> Action item
Below are several entries. Transcribe exactly those lines that fall from the one with "Pr4Co5P5 (Cmcm); DFT-PBE;" through the one with "NaBiO2 (P4mm); DFT-PBE;", end lines included.

> Source records
LaYTa2O8 (C2); SevenNet-l3i5+D3(BJ) (machine-learned potential); average volume per atom: 13.1 Å3/atom
LiAg3O2 (Ibam), (001) plane strained biaxially by +2.25%; PBE+D3(BJ); theoretical band-gap energy: 0.71 eV
Pr4Co5P5 (Cmcm); DFT-PBE; average volume per atom: 17.2 Å3/atom
InAuSe (P4/mmm); DFT-r2SCAN (remark: doubtful: it includes the strain energy of another functional's geometry); formation energy: 0.12 eV per atom
δ-MoN (P63mc); DFT-PBEsol; lattice parameter a: 5.684 angstrom; cell parameter along the c axis: 5.620 angstrom; ρ_calc: 9.289 g cm⁻³; mean nearest-neighbour distance: 2.131 angstrom; shortest Mo nearest-neighbour distance: 2.117 angstrom; longest Mo–neighbour distance in the first coordination sphere: 2.203 angstrom; vs observed: a = 5.725, c = 5.608 Å (hexagonal, superstructure cell with doubled axes); MoN (phase not stated): density 9180 kg/m³
ordered Zr0.25Hf0.75SSe (P3m1); rev-vdW-DF2; average volume per atom: 23.8 Å3/atom
NaBiO2 (P4mm); DFT-PBE; average volume per atom: 16.9 Å3/atom; vs observed: NaBiO2 (C2/c): volume 15.60 Å³/atom (diffraction)
Ru3Co (Pmm2); DFT-PBEsol; ρ_calc: 11.94 g cm⁻³; mean nearest-neighbour distance: 2.566 angstrom; lattice parameter a: 2.659 angstrom; lattice parameter b: 4.153 angstrom; cell parameter along the c axis: 4.560 angstrom; average distance from the Co site to its 12 nearest neighbors: 2.604 angstrom
ScGe2TaS6 (Fm-3m); DFT (LDA); theoretical band-gap energy: 0.00 eV
NiZnGa2 (P-3m1), P = 6 GPa; PET-MAD-S 1.6 (machine-learned potential); average volume per atom: 14.9 Å3/atom
PtNi3Al4 (Pm); DFT-PBE; average volume per atom: 13.1 Å3/atom
Al4Ga3As7 (R3m), R3m-ordered, unlike-pair fraction 14%; PET-OMat-S (machine-learned potential); average volume per atom: 23.7 Å3/atom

> Exercise solution
Pr4Co5P5 (Cmcm); DFT-PBE; average volume per atom: 17.2 Å3/atom
InAuSe (P4/mmm); DFT-r2SCAN (remark: doubtful: it includes the strain energy of another functional's geometry); formation energy: 0.12 eV per atom
δ-MoN (P63mc); DFT-PBEsol; lattice parameter a: 5.684 angstrom; cell parameter along the c axis: 5.620 angstrom; ρ_calc: 9.289 g cm⁻³; mean nearest-neighbour distance: 2.131 angstrom; shortest Mo nearest-neighbour distance: 2.117 angstrom; longest Mo–neighbour distance in the first coordination sphere: 2.203 angstrom; vs observed: a = 5.725, c = 5.608 Å (hexagonal, superstructure cell with doubled axes); MoN (phase not stated): density 9180 kg/m³
ordered Zr0.25Hf0.75SSe (P3m1); rev-vdW-DF2; average volume per atom: 23.8 Å3/atom
NaBiO2 (P4mm); DFT-PBE; average volume per atom: 16.9 Å3/atom; vs observed: NaBiO2 (C2/c): volume 15.60 Å³/atom (diffraction)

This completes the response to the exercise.